**Your instructions**. Below are the records; copy exactly the stretch from the line containing "(001)-oriented Ag2Sc surface" through the line containing "trigonal magnesium oxide", both ends included, and nothing else.

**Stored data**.

MgSiN2 (R-3m) by DFT-r2SCAN (remark: doubtful) -> E_f -1.13 eV atom⁻¹
ordered TiGa0.5Al0.5 (No. 123) by PET-OMat-S (machine-learned potential) -> average volume per atom 16.0 Å³/atom
(110)-oriented TaAlO4 surface (No. 109), 9.2 Å film by vdW-DF-C09 -> electron affinity 5.02 eV
ZrBaO3 (No. 65), neutral missing zirconium atom, under +0.8% of biaxial strain in the (110) plane, 30-atom cell, from the pure elements by DFT-PBE -> defect formation enthalpy ΔHf 16.03 eV
PtMo, slab model of the (100) surface, about 11 Å thick ({0001} on the underlying hexagonal axes), with Ti for the outermost Mo by DFT (LDA) -> D(E) averaged from about 0.2 eV below to about 0.2 eV above EF 1.062 states/eV per atom
(010)-oriented Ta3CN2 surface (No. 38), 4.5 Å film by DFT-PBEsol -> D(E) averaged from about 0.2 eV below to about 0.2 eV above EF 0.958 states/eV per atom
Mg3ZnS4 (R-3m), (11-20) surface, 7.3 Å film by PBEsol+D3 -> electron affinity 3.35 eV
Ga3AlN2AsP (Cm) by DFT-r2SCAN (remark: doubtful) -> D(E) averaged from about 0.4 eV below to about 0.4 eV above EF 0.059 states/eV per atom
(001)-oriented CuBaO2 surface (No. 63), 4.0 Å film by DFT-r2SCAN -> average nearest-neighbor distance ⟨dNN⟩ 2.016 Å, distance between the top and bottom atomic planes of the slab 2.397 Å, smallest interatomic separation 1.811 Å
InAuCuLu (No. 216) by DFT-PBEsol -> compression modulus 109 GPa
B2 HfRu (Pm-3m) by vdW-DF-cx -> E_f -0.78 eV atom⁻¹ [observed: formation enthalpy = -184 kJ/mol (by calorimetry)]
FeCo3 (P4/mmm) by DFT-PBE -> unit cell dimension a 2.506 Å, lattice parameter c 7.137 Å, mass per unit volume 8.621 g/cm3, average nearest-neighbor distance ⟨dNN⟩ 2.481 Å, smallest interatomic separation 2.473 Å
CuLiCo2O8 (No. 71) by DFT-PBE -> D(E) averaged from about 0.4 eV below to about 0.4 eV above EF 0.636 states/eV per atom, spin polarisation in the vicinity of the Fermi level -33.86 %, max. atomic spin moment ms 0.901 μ_B
alpha-Ga2O3 (R-3c) by DFT-PBE -> theoretical lowest direct bandgap 2.638 eV [observed: smallest direct gap = 5.3 eV (α (corundum))]
CdHgTe2 (P3m1) by MACE-MPA-0 (machine-learned potential) -> average volume per atom 36.9 Å³/atom
BiSbSeTe2 (No. 10), two-dimensional crystal, 1 layer by DFT-r2SCAN -> electron effective mass m* 0.11 mₑ
(11-20)-oriented Cu2Ag surface (No. 164), 6.7 Å film by DFT-PBEsol -> work function φ 4.36 eV
ordered NaAgSe0.5Te0.5 (No. 99) by DFT (LDA) -> average volume per atom 21.9 Å³/atom
(11-20)-oriented ordered Mg0.5Zn0.5O surface (No. 156), 6.6 Å film by r2SCAN+rVV10 -> theoretical energy gap 2.65 eV [observed: Mg0.5Zn0.5O (alloy): band gap = 4.5 eV (film, metastable solid solution)]
B2 NiAl (Pm-3m), neutral Al vacancy, 32-atom cell, Ni-rich by DFT-PBEsol -> defect formation enthalpy ΔHf 1.37 eV
CuAuNa4P2 (No. 12), neutral missing phosphorus atom, 32-atom cell by DFT-PBE -> theoretical largest energy gap near the Fermi level 0.581 eV, theoretical energy gap between occupied and unoccupied states 0.000 eV
ordered Sc0.6Ga0.4N (No. 12) by DFT-PBE -> average distance between Ga and its 6 nearest neighbours 2.195 Å
ordered Al0.75Ga0.25Te (No. 121) by DFT-PBE -> max. Γ phonon freq. (computed cell) 300.1 1/cm
(001)-oriented Ag2Sc surface (No. 139), 9.0 Å film by DFT-PBE -> surface formation energy 1.26 J/m²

First-principles data

crystal, symmetry, functional, result
monoclinic silver protactinium chloride (AgPaCl6), C2/m, r2SCAN+rVV10, mean Ag Bader volume 18.8 Å^3; mean Pa Bader volume 17.6 Å^3; mean Cl Bader volume 30.3 Å^3
tetragonal YPd12Sn3 intermetallic, P4/mmm, r²SCAN, mean Y Bader volume 13.1 Å^3; mean Pd Bader volume 16.8 Å^3; mean Sn Bader volume 15.6 Å^3
monoclinic lead americium fluoride (PbAmF7), P2_1, r²SCAN, mean Pb Bader volume 13.3 Å^3; mean Am Bader volume 16.8 Å^3; mean F Bader volume 16.0 Å^3
Nb5Cu4Si4, I4/m, r²SCAN, mean Nb Bader volume 14.9 Å^3; mean Cu Bader volume 12.2 Å^3; mean Si Bader volume 15.6 Å^3
trigonal bismuth selenide (Bi2Se3), P-3m1, r2SCAN+rVV10, mean Bi Bader volume 24.1 Å^3; mean Se Bader volume 33.2 Å^3
Y2W4Al3C3 i-MAX phase, -, r²SCAN, mean Y Bader volume 14.2 Å^3; mean W Bader volume 17.8 Å^3; mean Al Bader volume 15.8 Å^3; mean C Bader volume 10.8 Å^3
tetragonal cesium copper mercury chloride (Cs2CuHgCl6), I4/mmm, r2SCAN+U+rVV10, mean Cs Bader volume 36.6 Å^3; mean Cu Bader volume 11.1 Å^3; mean Hg Bader volume 20.3 Å^3; mean Cl Bader volume 29.1 Å^3
monoclinic YAu3Al intermetallic, P2_1/m, r²SCAN, mean Y Bader volume 15.0 Å^3; mean Au Bader volume 24.8 Å^3; mean Al Bader volume 7.4 Å^3
tetragonal Cu4Au2Zn intermetallic, I4/mmm, r²SCAN, mean Cu Bader volume 12.6 Å^3; mean Au Bader volume 20.4 Å^3; mean Zn Bader volume 11.0 Å^3
YIn8, I4/mmm, r²SCAN, mean Y Bader volume 18.4 Å^3; mean In Bader volume 26.6 Å^3
trigonal magnesium oxide (MgO), P3m1, r²SCAN, mean Mg Bader volume 5.1 Å^3; mean O Bader volume 18.6 Å^3
rhombohedral CaAg2Au4Ga intermetallic, R-3m, r²SCAN, mean Ca Bader volume 12.1 Å^3; mean Ag Bader volume 17.5 Å^3; mean Au Bader volume 22.1 Å^3; mean Ga Bader volume 13.0 Å^3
Simulation summary

formula, symmetry, case, theory, remark, result
Mg2CdZnO4, Cm, -, DFT (r2SCAN), -, min. optical phonon freq. at Γ (imag. as negative) 74.33 cm⁻¹; average high-frequency dielectric constant 3.649; long-wavelength refractive index n∞ averaged over polarisation directions 1.910
Hf4Ta4Se3S, I4mm, -, rev-vdW-DF2, doubtful: it includes the strain energy of another functional's geometry, formation energy -0.83 eV atom⁻¹
Ga2Al2P3Sb, Cm, -, DFT (PBEsol), -, volume 22.2 A^3/atom
zinc-blende InP, -, -1% biaxial strain in the (110) plane, CHGNet 0.3.0 (machine-learned potential), -, strain energy 0.581 meV per atom; ⟨σ∥⟩ (tension positive) -0.282 GPa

Calculated properties

r²SCAN run on CsCl-type TiOs finished: plasma frequency = 4.22 eV, rms band velocity at the Fermi level = 7.83 ×10⁵ m/s, interconnect figure of merit ρλ = 21.9 ×10⁻¹⁶ Ω m²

Simulation summary

formula	space group	case	theory	remark	V/N [Å³ per atom]	lab value
Zn2PbTl2S4	C2/m	-	PBEsol	-	24.0	-
Pt3Mg5	Cmmm	-	r²SCAN	-	16.4	-
Al2Ag2S3Te	C2	-	HSE06	-	23.5	-
SbSeBr	P3m1	-	MACE-MPA-0+D3(BJ) (machine-learned potential)	-	30.5	-
TiErSi	P4/nmm	-	MACE-MPA-0 (machine-learned potential)	-	19.8	-
VCaF5	Immm	-	PBEsol	not the ground state; doubtful: it relaxed to a cell whose proportions differ from the given one's by over 8%	14.7	-
Nb2SbO7F	Cmmm	(001)-plane biaxial strain: +1.5%	r²SCAN	-	12.3	-
Cu2Cd2MgO5	Cm	-	PET-OMat-S (machine-learned potential)	not the ground state	13.0	-
PbTe	Pm-3m	-	PBEsol	-	29.6	PbTe (Fm-3m): volume 33.36 Å³/atom (120 K, diffraction)
Ge5C3	P-43m	-	LDA	-	14.3	-
BaLuP2O8	P-3m1	-2% biaxial strain in the (0001) plane	PET-OMAD-S (machine-learned potential)	-	15.2	-
RbIn2TlSe4	P-6m2	-	rSCAN	-	28.0	-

Computed values

crystal, space group, system, measured, method, result
hexagonal close-packed Al, -, -, "Al (phase not stated): density = 2.7 g/cm³ (293 K, cubic)", GGA-PBEsol, cell parameter a 2.840 Å; lattice parameter c 4.671 Å; mass per unit volume 2.746 g cm⁻³; avg. NN distance r_NN 2.840 Å; minimum interatomic distance 2.840 Å
wurtzite ZnSe, -, -, "a = 3.98, c = 6.53 Å (wurtzite), density = 5.266 g/cm³ (wurtzite)", GGA-PBE, cell parameter a 4.043 Å; lattice parameter c 6.640 Å; mass per unit volume 5.099 g cm⁻³; avg. NN distance r_NN 2.479 Å; minimum interatomic distance 2.479 Å
ordered GaAs0.75P0.25, No. 215, -, -, GGA-PBE, cell parameter a 5.687 Å
ordered In0.75Ga0.25N, No. 156, -, -, GGA-PBE, cell parameter a 3.493 Å; lattice parameter c 11.37 Å
WTeS, No. 12, -, -, PBE+D3(BJ), "cell parameter a 26.99 Å; b-axis lattice constant 3.322 Å; lattice parameter c 5.674 Å; ∠(a, c) of the conventional cell 96.60 degrees"
CuPt-type GaAs0.5Sb0.5, -, "substitutional Al impurity at the Ga site (next to 3 As and 1 Sb), 1 out of 14", -, r²SCAN, cell parameter a 4.177 Å; lattice parameter c 20.49 Å; average bond length at the dopant site (4 nearest neighbors) 2.560 Å; ΔV_atom/V_atom -0.122 %
TiTa3C3, No. 160, "substitutional Nb impurity at the Ta site (site 1 of 3), 1 out of 12", -, DFT-LDA, cell parameter a 3.073 Å; lattice parameter c 29.79 Å; average bond length at the dopant site (6 nearest neighbors) 2.224 Å; ΔV_atom/V_atom 0.074 %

**Answer to this exercise**.
(001)-oriented Ag2Sc surface (No. 139), 9.0 Å film by DFT-PBE -> surface formation energy 1.26 J/m²

First-principles data

crystal, symmetry, functional, result
monoclinic silver protactinium chloride (AgPaCl6), C2/m, r2SCAN+rVV10, mean Ag Bader volume 18.8 Å^3; mean Pa Bader volume 17.6 Å^3; mean Cl Bader volume 30.3 Å^3
tetragonal YPd12Sn3 intermetallic, P4/mmm, r²SCAN, mean Y Bader volume 13.1 Å^3; mean Pd Bader volume 16.8 Å^3; mean Sn Bader volume 15.6 Å^3
monoclinic lead americium fluoride (PbAmF7), P2_1, r²SCAN, mean Pb Bader volume 13.3 Å^3; mean Am Bader volume 16.8 Å^3; mean F Bader volume 16.0 Å^3
Nb5Cu4Si4, I4/m, r²SCAN, mean Nb Bader volume 14.9 Å^3; mean Cu Bader volume 12.2 Å^3; mean Si Bader volume 15.6 Å^3
trigonal bismuth selenide (Bi2Se3), P-3m1, r2SCAN+rVV10, mean Bi Bader volume 24.1 Å^3; mean Se Bader volume 33.2 Å^3
Y2W4Al3C3 i-MAX phase, -, r²SCAN, mean Y Bader volume 14.2 Å^3; mean W Bader volume 17.8 Å^3; mean Al Bader volume 15.8 Å^3; mean C Bader volume 10.8 Å^3
tetragonal cesium copper mercury chloride (Cs2CuHgCl6), I4/mmm, r2SCAN+U+rVV10, mean Cs Bader volume 36.6 Å^3; mean Cu Bader volume 11.1 Å^3; mean Hg Bader volume 20.3 Å^3; mean Cl Bader volume 29.1 Å^3
monoclinic YAu3Al intermetallic, P2_1/m, r²SCAN, mean Y Bader volume 15.0 Å^3; mean Au Bader volume 24.8 Å^3; mean Al Bader volume 7.4 Å^3
tetragonal Cu4Au2Zn intermetallic, I4/mmm, r²SCAN, mean Cu Bader volume 12.6 Å^3; mean Au Bader volume 20.4 Å^3; mean Zn Bader volume 11.0 Å^3
YIn8, I4/mmm, r²SCAN, mean Y Bader volume 18.4 Å^3; mean In Bader volume 26.6 Å^3
trigonal magnesium oxide (MgO), P3m1, r²SCAN, mean Mg Bader volume 5.1 Å^3; mean O Bader volume 18.6 Å^3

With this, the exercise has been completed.